§ TASK
Write the full listing out again, keeping every line exactly as it is.

══ DATA ══

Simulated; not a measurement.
{"formula": "Na2Y3(TeO3)4Cl3", "space_group": "C2/c", "property": "spin–orbit splittings at the band edges", "method": {"name": "r²SCAN with spin–orbit coupling", "program": "dft", "known_error": "In our tests on 11 semiconductors with no atom heavier than tellurium, r²SCAN's split-off energies were typically 5% under the measured ones (in Carrier and Wei, arXiv:cond-mat/0403409), while its gaps are usually too narrow, and its spin splittings have had only one test against measurement (Sakano et al., arXiv:1205.3005)."}, "notes": ["The bands, and so the gap, were made self-consistent with spin–orbit coupling, with no atom moved.", "The crystal has an inversion, which with time reversal keeps every level twofold, so no band's spins are split.", "Coordinates of k are in the reciprocal axes of the conventional cell.", "The remaining notes are on the crystal's structure and ground state.", "The gap in r²SCAN is typically 20 to 30% too narrow, by our tests."], "structure": {"cell": {"a": 23.866, "b": 5.535, "c": 16.63, "beta": 133.95}, "sites": [["Na", "8f", 0.1648, 0.2126, 0.0682], ["Y", "4e", 0, 0.7508, 0.25], ["Y", "8f", 0.001, 0.2505, 0.0852], ["Te", "8f", 0.133, 0.2022, 0.6972], ["Te", "8f", 0.1355, 0.3027, 0.404], ["Cl", "4c", 0.25, 0.25, 0], ["Cl", "8f", 0.2484, 0.2449, 0.6672], ["O", "8f", 0.067, 0.0778, 0.7117], ["O", "8f", 0.0689, 0.4448, 0.5909], ["O", "8f", 0.0708, 0.4263, 0.2574], ["O", "8f", 0.074, 0.0517, 0.3864], ["O", "8f", 0.0847, 0.0174, 0.0769], ["O", "8f", 0.0864, 0.4815, 0.9274]], "relaxed_in": "r²SCAN", "starting_structure": "a calculated one from the Materials Project"}, "values": {"r²SCAN_gap_without_the_coupling_eV": 3.95, "r²SCAN_gap_with_the_coupling_eV": 3.91, "valence_top_at": "zone-boundary point k = (0.5, 0.5, −0.5)", "conduction_bottom_at": "zone-boundary point k = (0.5, 0.5, −0.5)", "valence_spin_splitting_meV": 0, "valence_spin_splitting_coefficient_α_eV_Å": 0, "conduction_spin_splitting_meV": 0, "conduction_spin_splitting_coefficient_α_eV_Å": 0}, "ground_state": {"method": "r²SCAN", "program": "dft", "energy_above_hull_meV_per_atom": 0, "magnetic_order": "none"}, "notes_on_the_results": {"notes": ["Without the coupling, neither edge is a threefold level that lies clear of the other bands, so no split-off energy is given."]}, "run_times": {"this_property": ["r²SCAN+SOC single point with band energies (48 atoms, 12 k-points, with a search for the band edges over many further k-points): 39 s on 16 vCPUs (AMD EPYC)."]}}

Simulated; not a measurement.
{"formula": "MgAu2Al3", "space_group": "Pmc2_1", "property": "orbital make-up of the electronic states", "method": {"name": "r²SCAN, with Löwdin's projections of the states", "program": "our DFT code", "known_error": "In our tests on 61 crystals, our DFT code and VASP agreed within 0.05 eV on a centre and 1 point on a share nine times in ten, but another choice of orbitals often changes a share by 10 to 60% of itself, and typically moves a centre by 0.1 eV, or by 0.3 for an early metal's d and 0.7 for a metal's p."}, "notes": ["Our DFT code projects the states on free atoms' orbitals, made orthogonal by Löwdin's method, and our own script averages over energy, so counts and shares are approximate.", "A shell's centre is the mean energy of the middle 80% of its filled states, over all its element's atoms, and its marks are the means around their 10% and 90% points. Its count includes its share of the bonds, so a formally empty shell has one too.", "Energies are from the Fermi level, and states are counted down to −12 eV, or −17 for Al 3p. A shell may have gaps between its marks, so its centre is a mean and needn't be a level. Weight in a distant band can pull a mark far out, and the centre too.", "Densities of states are of both spins, and are converged to about 5%, except beside narrow peaks and in dips. Those at the Fermi level are averaged over about 0.1 eV, so beside a steep edge they take in its tail.", "The rest of the states lies in shells that aren't named, such as most elements' outer s, or in no orbital, as between the atoms. Most metals' empty p shells aren't projected on, so their neighbours' counts and shares take in part of that weight.", "These states are calculated without spin–orbit coupling, which would split Au 5d."], "values": {"filled_shells": {"Au 5d": {"electrons_per_atom": 9.6, "centre_eV": -6.06, "lower_mark_eV": -7.0, "upper_mark_eV": -4.7}, "Al 3p": {"electrons_per_atom": 2.4, "centre_eV": -4.07, "lower_mark_eV": -8.3, "upper_mark_eV": -0.7}}, "states_at_the_fermi_level_per_eV_per_atom": 0.25, "mean_states_per_eV_per_atom_in_ranges_from_the_fermi_level": {"−1.5 to 0 eV": 0.32, "−0.3 to 0 eV": 0.28, "0 to 0.3 eV": 0.25, "0 to 1.5 eV": 0.28}, "shares_at_the_fermi_level_percent": {"Al 3p": 55, "Au 5d": 9, "the rest": 36}, "states_at_the_fermi_level_per_eV_per_atom_of_its_element": {"Au 5d": 0.064, "Al 3p": 0.27}}, "structure": {"cell": {"a": 3.997, "b": 8.041, "c": 6.483}, "sites": [["Mg", "2a", 0, 0.085, 0], ["Au", "2a", 0, 0.403, 0.2247], ["Au", "2b", 0.5, 0.1079, 0.6977], ["Al", "2a", 0, 0.2974, 0.6043], ["Al", "2b", 0.5, 0.2043, 0.3066], ["Al", "2b", 0.5, 0.4051, 0.9125]], "relaxed_in": "r²SCAN", "starting_structure": "a calculated one from the Alexandria database"}, "ground_state": {"method": "r²SCAN", "program": "our DFT code", "energy_above_hull_meV_per_atom": 96, "magnetic_order": "none"}, "notes_on_the_results": {"notes": ["Within 1.5 eV of the Fermi level the density of states, per eV and atom and averaged over about 0.1 eV, is highest (0.34) at the lower end of that range. Within 1.5 eV of the Fermi level it is lowest (0.23) at +0.45 eV."]}, "run_times": {"this_property": ["Our DFT code, r²SCAN single point with density of states (12 atoms, 270 k-points, 1,360-point k-mesh for the density of states): 40 s on 16 vCPUs (AMD EPYC)."]}}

═══

§ PROBLEM SOLUTION
Simulated; not a measurement.
{"formula": "Na2Y3(TeO3)4Cl3", "space_group": "C2/c", "property": "spin–orbit splittings at the band edges", "method": {"name": "r²SCAN with spin–orbit coupling", "program": "dft", "known_error": "In our tests on 11 semiconductors with no atom heavier than tellurium, r²SCAN's split-off energies were typically 5% under the measured ones (in Carrier and Wei, arXiv:cond-mat/0403409), while its gaps are usually too narrow, and its spin splittings have had only one test against measurement (Sakano et al., arXiv:1205.3005)."}, "notes": ["The bands, and so the gap, were made self-consistent with spin–orbit coupling, with no atom moved.", "The crystal has an inversion, which with time reversal keeps every level twofold, so no band's spins are split.", "Coordinates of k are in the reciprocal axes of the conventional cell.", "The remaining notes are on the crystal's structure and ground state.", "The gap in r²SCAN is typically 20 to 30% too narrow, by our tests."], "structure": {"cell": {"a": 23.866, "b": 5.535, "c": 16.63, "beta": 133.95}, "sites": [["Na", "8f", 0.1648, 0.2126, 0.0682], ["Y", "4e", 0, 0.7508, 0.25], ["Y", "8f", 0.001, 0.2505, 0.0852], ["Te", "8f", 0.133, 0.2022, 0.6972], ["Te", "8f", 0.1355, 0.3027, 0.404], ["Cl", "4c", 0.25, 0.25, 0], ["Cl", "8f", 0.2484, 0.2449, 0.6672], ["O", "8f", 0.067, 0.0778, 0.7117], ["O", "8f", 0.0689, 0.4448, 0.5909], ["O", "8f", 0.0708, 0.4263, 0.2574], ["O", "8f", 0.074, 0.0517, 0.3864], ["O", "8f", 0.0847, 0.0174, 0.0769], ["O", "8f", 0.0864, 0.4815, 0.9274]], "relaxed_in": "r²SCAN", "starting_structure": "a calculated one from the Materials Project"}, "values": {"r²SCAN_gap_without_the_coupling_eV": 3.95, "r²SCAN_gap_with_the_coupling_eV": 3.91, "valence_top_at": "zone-boundary point k = (0.5, 0.5, −0.5)", "conduction_bottom_at": "zone-boundary point k = (0.5, 0.5, −0.5)", "valence_spin_splitting_meV": 0, "valence_spin_splitting_coefficient_α_eV_Å": 0, "conduction_spin_splitting_meV": 0, "conduction_spin_splitting_coefficient_α_eV_Å": 0}, "ground_state": {"method": "r²SCAN", "program": "dft", "energy_above_hull_meV_per_atom": 0, "magnetic_order": "none"}, "notes_on_the_results": {"notes": ["Without the coupling, neither edge is a threefold level that lies clear of the other bands, so no split-off energy is given."]}, "run_times": {"this_property": ["r²SCAN+SOC single point with band energies (48 atoms, 12 k-points, with a search for the band edges over many further k-points): 39 s on 16 vCPUs (AMD EPYC)."]}}

Simulated; not a measurement.
{"formula": "MgAu2Al3", "space_group": "Pmc2_1", "property": "orbital make-up of the electronic states", "method": {"name": "r²SCAN, with Löwdin's projections of the states", "program": "our DFT code", "known_error": "In our tests on 61 crystals, our DFT code and VASP agreed within 0.05 eV on a centre and 1 point on a share nine times in ten, but another choice of orbitals often changes a share by 10 to 60% of itself, and typically moves a centre by 0.1 eV, or by 0.3 for an early metal's d and 0.7 for a metal's p."}, "notes": ["Our DFT code projects the states on free atoms' orbitals, made orthogonal by Löwdin's method, and our own script averages over energy, so counts and shares are approximate.", "A shell's centre is the mean energy of the middle 80% of its filled states, over all its element's atoms, and its marks are the means around their 10% and 90% points. Its count includes its share of the bonds, so a formally empty shell has one too.", "Energies are from the Fermi level, and states are counted down to −12 eV, or −17 for Al 3p. A shell may have gaps between its marks, so its centre is a mean and needn't be a level. Weight in a distant band can pull a mark far out, and the centre too.", "Densities of states are of both spins, and are converged to about 5%, except beside narrow peaks and in dips. Those at the Fermi level are averaged over about 0.1 eV, so beside a steep edge they take in its tail.", "The rest of the states lies in shells that aren't named, such as most elements' outer s, or in no orbital, as between the atoms. Most metals' empty p shells aren't projected on, so their neighbours' counts and shares take in part of that weight.", "These states are calculated without spin–orbit coupling, which would split Au 5d."], "values": {"filled_shells": {"Au 5d": {"electrons_per_atom": 9.6, "centre_eV": -6.06, "lower_mark_eV": -7.0, "upper_mark_eV": -4.7}, "Al 3p": {"electrons_per_atom": 2.4, "centre_eV": -4.07, "lower_mark_eV": -8.3, "upper_mark_eV": -0.7}}, "states_at_the_fermi_level_per_eV_per_atom": 0.25, "mean_states_per_eV_per_atom_in_ranges_from_the_fermi_level": {"−1.5 to 0 eV": 0.32, "−0.3 to 0 eV": 0.28, "0 to 0.3 eV": 0.25, "0 to 1.5 eV": 0.28}, "shares_at_the_fermi_level_percent": {"Al 3p": 55, "Au 5d": 9, "the rest": 36}, "states_at_the_fermi_level_per_eV_per_atom_of_its_element": {"Au 5d": 0.064, "Al 3p": 0.27}}, "structure": {"cell": {"a": 3.997, "b": 8.041, "c": 6.483}, "sites": [["Mg", "2a", 0, 0.085, 0], ["Au", "2a", 0, 0.403, 0.2247], ["Au", "2b", 0.5, 0.1079, 0.6977], ["Al", "2a", 0, 0.2974, 0.6043], ["Al", "2b", 0.5, 0.2043, 0.3066], ["Al", "2b", 0.5, 0.4051, 0.9125]], "relaxed_in": "r²SCAN", "starting_structure": "a calculated one from the Alexandria database"}, "ground_state": {"method": "r²SCAN", "program": "our DFT code", "energy_above_hull_meV_per_atom": 96, "magnetic_order": "none"}, "notes_on_the_results": {"notes": ["Within 1.5 eV of the Fermi level the density of states, per eV and atom and averaged over about 0.1 eV, is highest (0.34) at the lower end of that range. Within 1.5 eV of the Fermi level it is lowest (0.23) at +0.45 eV."]}, "run_times": {"this_property": ["Our DFT code, r²SCAN single point with density of states (12 atoms, 270 k-points, 1,360-point k-mesh for the density of states): 40 s on 16 vCPUs (AMD EPYC)."]}}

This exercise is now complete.